Now, the word "corny" is an adjective, akin to trite, banal, hackneyed, tired, stale, cheesy, schmaltzy, mushy and sloppy. Those descriptors would be much too kind if applied to the "science" (read: "political calculus") behind the EPA’s mandate for producing and converting corn into ethanol and mixing it with fuel. However, the EPA may be ratcheting up that mandate to require a higher percentage of ethanol in fuel, citing spurious claims that ethanol is better for the environment than fossil fuels.
Why?
The topical answer is that the liberal elite wing of the New Democratic Party, along with a few Corn Belt Republican subsidizers, argue ethanol produces less CO2 after combustion than fossil fuels.
And they are correct.
Combustion of ethanol does produce less CO2 than fossil fuel combustion, which proponents of ethanol claim is the primary factor responsible for anthropogenic global warm ... er, "climate change."
So, if ethanol additives reduce CO2 in the exhaust of automobiles, what's the problem?
The problem is that the overall environmental and human impact of producing corn for conversion into ethanol is devastating. And on top of that, there is little net CO2 reduction from fuel/ethanol blends when one considers the net CO2 increases from cultivation of corn, its distillation into ethanol and its transportation to refineries for fuel blending.
In 2008, just before Barack Hussein Obama's election, the decidedly left-of-center Time magazine ran a cover story entitled "The Clean Energy Myth," noting, "Politicians and big business are pushing biofuels like corn-based ethanol as alternatives to oil. All they're doing is driving up food prices and making global warming worse -- and you're paying for it."
That notwithstanding, the Obama administration made implementation of ethanol mandates its first objective in appeasement of their "climate change" constituency, regardless of the fact that the evidence for the net CO2 reduction rationale was dubious.

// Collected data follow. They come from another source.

Crystal	Space group	Case	Method	Remark	Result
InGa7Se6S2	P3m1	Cd substituting for In, 1 in 4	DD-RSH-CAM	doubtful	net spin moment of the cell 0.500 μB; largest spin moment on one atom 0.130 μB
rhombohedral MoY₃O₆	R3̄, rhombohedral	Ti_{Y}, 8.33% Ti-doped	DFT (PBEsol)	-	net spin moment of the cell 11 μB; largest spin moment on one atom 1.807 μB
trigonal ordered Mg₀.₃₇₅Hg₀.₁₂₅Zn₀.₅Te	P3m1, trigonal	neutral Va_{Zn} (site 1 of 4), supercell of 48 atoms	AM05	doubtful: the moment doesn't fit the electron count, so bands are partly filled on this k-mesh	net spin moment of the cell 1.359 μB; largest spin moment on one atom 0.264 μB
RbMg4Sb3	R-3m	neutral Rb interstitial, 32-atom cell	DFT (LDA)	doubtful	net spin moment of the cell 0.316 μB; largest spin moment on one atom 0.012 μB
Li2CoSnS4	Pc	neutral Sn-on-Li antisite (site 1 of 2), 32-atom cell	DFT (LDA)	-	net spin moment of the cell 11 μB; largest spin moment on one atom 2.188 μB
K3AuSn4	Pmmn	neutral Sn vacancy (site 2 of 2), 32-atom cell	hybrid DFT (HSE06)	doubtful	net spin moment of the cell 0.000 μB
monoclinic MgCa₅S₆	C2/m, monoclinic	In_{Ca} (site 1 of 3), 20% In-doped	mBJ	-	net spin moment of the cell 1 μB; largest spin moment on one atom 0.417 μB
wolframite-type TaGaO₄	P2/c, monoclinic	Na_{Ga}, 1 in every 4 substituted	DFT (PBEsol)	-	net spin moment of the cell 2 μB; largest spin moment on one atom 0.245 μB
Hf2Co3NiSi4	P-4m2	Mo substituting for Hf, 1 in 8	DFT (r2SCAN)	doubtful	net spin moment of the cell 4.581 μB
rhombohedral Al₄B₃P₃As₄	R3m, rhombohedral	neutral Va_{As} (site 3 of 4), supercell of 56 atoms	DFT (PBEsol)	doubtful: the moment doesn't fit the electron count, so bands are partly filled on this k-mesh	net spin moment of the cell 0.812 μB; largest spin moment on one atom 0.132 μB
SrSnGeO5	C2/c	Bi substituting for Ge, 1 in 4	vdW-DF	-	net spin moment of the cell 0.926 μB; largest spin moment on one atom 0.197 μB
tetragonal In₅AgS₄Se₄	P4̄2m, tetragonal	Zn_{In} (next to 2 S and 2 Se), 1 in every 10 substituted	DFT (PBEsol)	doubtful	net spin moment of the cell 0.304 μB; largest spin moment on one atom 0.027 μB
cubic TiSiO₄	F4̄3m, cubic	substitutional vanadium impurity at the Si site, 1 in every 4 substituted	rSCAN	-	net spin moment of the cell 1 μB; largest spin moment on one atom 0.665 μB
monoclinic Zr₃Ba₂O₈	C2/m, monoclinic	neutral Liᵢ, supercell of 26 atoms	DD-r2SCANH	doubtful	net spin moment of the cell 0.000 μB; largest spin moment on one atom 0.032 μB
rhombohedral SnIn₂NiO₆	R3, rhombohedral	neutral Inᵢ, supercell of 40 atoms	DFT (PBEsol)	doubtful: the moment doesn't fit the electron count, so bands are partly filled on this k-mesh	net spin moment of the cell 6.17 μB; largest spin moment on one atom 1.448 μB
tetragonal PdK₂F₄	P4/mmm, tetragonal	O_{F}, 1 in every 16 substituted	DFT (PBEsol)	-	net spin moment of the cell 1 μB; largest spin moment on one atom 0.482 μB
CrPO₅	-	Si_{P} in a sheet, 1 in every 4 substituted	DFT (r2SCAN)	-	net spin moment of the cell 3 μB; largest spin moment on one atom 0.705 μB
trigonal ordered Hf₀.₂₅Zr₀.₇₅S₁.₇₅Se₀.₂₅	P3m1, trigonal	neutral Va_{S} (site 1 of 7), supercell of 36 atoms	rev-vdW-DF2	doubtful: the moment doesn't fit the electron count, so bands are partly filled on this k-mesh	net spin moment of the cell 1.493 μB; largest spin moment on one atom 0.276 μB
delafossite InCuO₂	-	Gd_{In}, 1 in every 7 substituted	DFT (r2SCAN)	-	net spin moment of the cell 7 μB; largest spin moment on one atom 6.740 μB
cubic MgO₂	-	Au_{Mg}, 1 in every 16 substituted	MGGAC	-	net spin moment of the cell 0.989 μB; largest spin moment on one atom 0.522 μB
rorisite (CaFCl)	-	neutral Va_{Cl}, 24-atom supercell at +1.2% (001) epitaxial strain	r2SCAN+rVV10	-	net spin moment of the cell 1 μB; largest spin moment on one atom 0.022 μB
GaAl7N7As	Pm	neutral Al vacancy (site 1 of 7), 32-atom cell	DFT (PBEsol)	doubtful: the moment doesn't fit the electron count, so bands are partly filled on this k-mesh	net spin moment of the cell 1.501 μB; largest spin moment on one atom 0.341 μB
Cs2CaSe2	C2/c	neutral Cs vacancy, 30-atom cell	DFT (r2SCAN)	doubtful	net spin moment of the cell 0.112 μB; largest spin moment on one atom 0.051 μB
spinel Sc₂MgSe₄	Fd3̄m, cubic	neutral Mgᵢ, supercell of 28 atoms	hybrid DFT (HSE06)	doubtful	net spin moment of the cell 0.000 μB
monoclinic Hf₂CsBr₉	P2/c, monoclinic	S_{Br} (site 2 of 5), 1 in every 36 substituted	SOGGA	-	net spin moment of the cell 1.004 μB; largest spin moment on one atom 0.455 μB
AlBN2	P-4m2	neutral N vacancy (next to 2 Al and 2 B), 32-atom cell	DFT (LDA)	doubtful	net spin moment of the cell 0.500 μB; largest spin moment on one atom 0.045 μB
ReMoTaSe₆	-	Br_{Se} (next to 1 Mo and 2 Re) in a sheet, 1 in every 18 substituted	DFT (r2SCAN)	-	net spin moment of the cell 1 μB; largest spin moment on one atom 0.396 μB
InN	F-43m	Ni substituting for In, 6.25% Ni	DFT (LDA)	-	net spin moment of the cell 2.926 μB; largest spin moment on one atom 1.580 μB
AgCN4H4	P-1	neutral N-on-Ag antisite, 40-atom cell	MVS	-	net spin moment of the cell 2.006 μB
tetragonal ordered Cs₁.₅Rb₀.₅S	P4̄m2, tetragonal	neutral Va_{Cs} (site 3 of 3), supercell of 24 atoms	v2-sregTM	-	net spin moment of the cell 1.007 μB; largest spin moment on one atom 0.082 μB
15R-SiC	-	Li_{Si} (site 3 of 5), 1 in every 35 substituted	PBEsol+SOC	-	net spin moment of the cell 3 μB; largest spin moment on one atom 0.261 μB; largest orbital moment on one atom, in size 0.000 μB
wolframite-type MoNiO₄	-	Ca_{Mo}, 25% Ca-doped	DFT (r2SCAN)	not the ground state	net spin moment of the cell 4 μB; largest spin moment on one atom 0.995 μB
LAK ΔSCF on r2SCAN geometries predicts that an O atom (of a hydroxyl; neighbours Ga at 1.94 Å (which has 6 O), Ga at 2.07 Å (5 O), Zn at 2.50 Å (5 O); H at 0.972 Å; 0.97 Å from the defect) at interstitial H (charge -1; as a hydroxyl; nearest metals Ga at 2.4 Å, Ga at 2.5 Å, Zn at 2.5 Å, Ga at 2.6 Å and In at 2.7 Å) in amorphous InGaZnO4 (cooled at 3 K/ps) (remark: a learned potential made the glass; metals trap two of the electrons, and in HSE06 such forms are almost never as stable as charge +1; includes a lasting rearrangement of the glass; without the cell's charged background, about 0.2 eV higher per unit of positive charge) has an O 1s chemical shift in binding energy, referenced to the average of all O sites in the defect-free film of 1.14 eV.
PBEsol ΔSCF on HSE06+D3(BJ) geometries predicts that an O atom (bonded to 3 Hf at 2.03 to 2.26 Å; 4.9 Å into the amorphous HfO2 from the interface) in a stack of non-crystalline HfO$_{2}$ on top of a single WSe$_{2}$ monolayer (remark: atoms' shifts narrowly missed their lab check; one small model of the interface) has an O 1s core-level shift with respect to the mean binding energy in the a-HfO$_{2}$ interior of -0.27 eV, an initial-state shift ΔE$_{B}$ of the O 1s level relative to its mean in the interior of the amorphous HfO$_{2}$ of -0.30 eV and a final-state part of the O 1s CLS (vs. a-HfO$_{2}$ interior mean) of 0.03 eV.
PBEsol ΔSCF on HSE06 geometries gives an O atom (bonded to 4 Hf at 2.08 to 2.25 Å; 2.2 Å into the amorphous HfO2 from the SiO2/HfO2 interface nearest the channel's lower face) in a stack of HfO2/nitrided SiO2 on Si(001) (remark: atoms' shifts narrowly missed their lab check; one small model of the interface; a final state kept from drawing electrons into an empty level; includes this model's interface dipole) an O 1s binding energy minus its mean inside the amorphous SiO$_{2}$ on the top side of the channel of -0.61 eV, a ΔE$_{init}$(O 1s) relative to the mean binding energy inside the a-SiO$_{2}$ on the channel's upper face of 0.47 eV and a final-state (FS) part of the oxygen 1s photoemission shift, measured from the average line inside the amorphous SiO$_{2}$ atop the channel of -1.08 eV.
PBEsol ΔSCF on r2SCAN+rVV10 geometries predicts that an O atom (in CO2; bonded to C, and to Si of the surface) of reacted CO2 (turned into C2H3O2 (with CH3 from the slab, on Si)) on (101) face of alpha-cristobalite (SiO$_{2}$) bearing 4.9 silicon-bonded CH$_{3}$ groups per square nanometer (coverage 0.61 per nm²) (remark: not checked against measurements; other products may be lower) has a ΔE$_{B}$(O 1s) relative to C-bonded O in CO$_{2}$ gas of -3.49 eV.
r2SCAN ΔSCF on r2SCAN+rVV10 geometries gives an O atom (bonded to H and C, and to Ru of the surface) of intact adsorbed iPrOH on bare (110) face of RuAl (coverage 1.00 per nm²) (remark: not checked against measurements) a core-level O 1s binding-energy shift (relative to O bonded to H and C in gaseous iPrOH, after adding the adsorbate-free surface's work function) of -0.65 eV, an initial-state part of the O 1s shift (relative to O bonded to H and C in gaseous iPrOH, after adding the adsorbate-free surface's work function) of 2.30 eV and a final-state (screening) part of the O 1s shift (relative to O bonded to H and C in gaseous iPrOH, after adding the adsorbate-free surface's work function) of -2.95 eV.
r2SCAN ΔSCF predicts that an O atom (of a hydroxyl; neighbours Ga at 1.99 Å (which has 5 O), Ga at 2.02 Å (4 O), In at 2.43 Å (5 O); H at 0.971 Å; 0.97 Å from the defect) at an O vacancy holding two H (charge +2; as one H on metal and a hydroxyl; the missing O was bonded to 2 In, 1 Ga and 1 Zn; nearest metals Ga at 1.7 Å, In at 2.2 Å, Zn at 2.6 Å, In at 2.7 Å and Ga at 3.7 Å) in amorphous In-Ga-Zn oxide (In:Ga:Zn = 1:3:2) (remark: a learned potential made the glass; without the cell's charged background, about 0.2 eV higher per unit of positive charge) has an O 1s chemical shift in binding energy, referenced to the average of all O sites in the defect-free film of 2.32 eV.
HSE06 ΔSCF on r2SCAN geometries gives an O atom (neighbours Zn at 1.86 Å (which has 3 O), Zn at 1.89 Å (3 O), Zn at 1.94 Å (5 O); 2.99 Å from the defect) at interstitial H (charge -1; as H on metal; nearest metals Zn at 1.6 Å, Zn at 1.9 Å, Zn at 2.4 Å, Zn at 2.4 Å and Zn at 2.9 Å) in amorphous oxide of In and Zn in the atomic ratio 1:5 (remark: not checked against measurements; a learned potential made the glass; usually not the lowest form at this charge; without the cell's charged background, about 0.2 eV higher per unit of positive charge) an O 1s chemical shift in binding energy, referenced to the average of all O sites in the defect-free film of -0.42 eV.
HSE06 ΔSCF on r2SCAN geometries gives a silicon–tin defect pair (Si$_{\mathrm{Zn}}$–Sn$_{\mathrm{Zn}}$) in zinc monoxide (ZnO) (charge +2, atom: O with 1 Si at 1.62 Å and 2 Zn at 2.05 Å, 1.6 Å from the defect) (remark: such values missed their lab check) an O 1s core-level binding energy shift from the defect-free crystal of 1.24 eV.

There were and remain significant collateral consequences of the ethanol mandate, most notably the inflated cost of grain (read: food) across the board caused by the diversion of corn for ethanol production and the dire implications this has for starving Third World children.
More than 90% of our nation's corn crop went toward feeding people and livestock in the year 2000, with less than 5% of the crop going toward ethanol. In 2013, however, a whopping 40% went toward ethanol.
To illustrate this grossly inefficient use of our natural resources, the amount of grain required to fill a 25-gallon automotive fuel tank with ethanol is enough grain to feed one person for an entire year.
If you don't think you're paying for this, you haven't been paying attention to your food bill.
In 2009, a Duke University study reaffirmed Time magazine's analysis that growing corn for production into biofuel may produce more CO2 than it saves as an alternative to fossil fuel.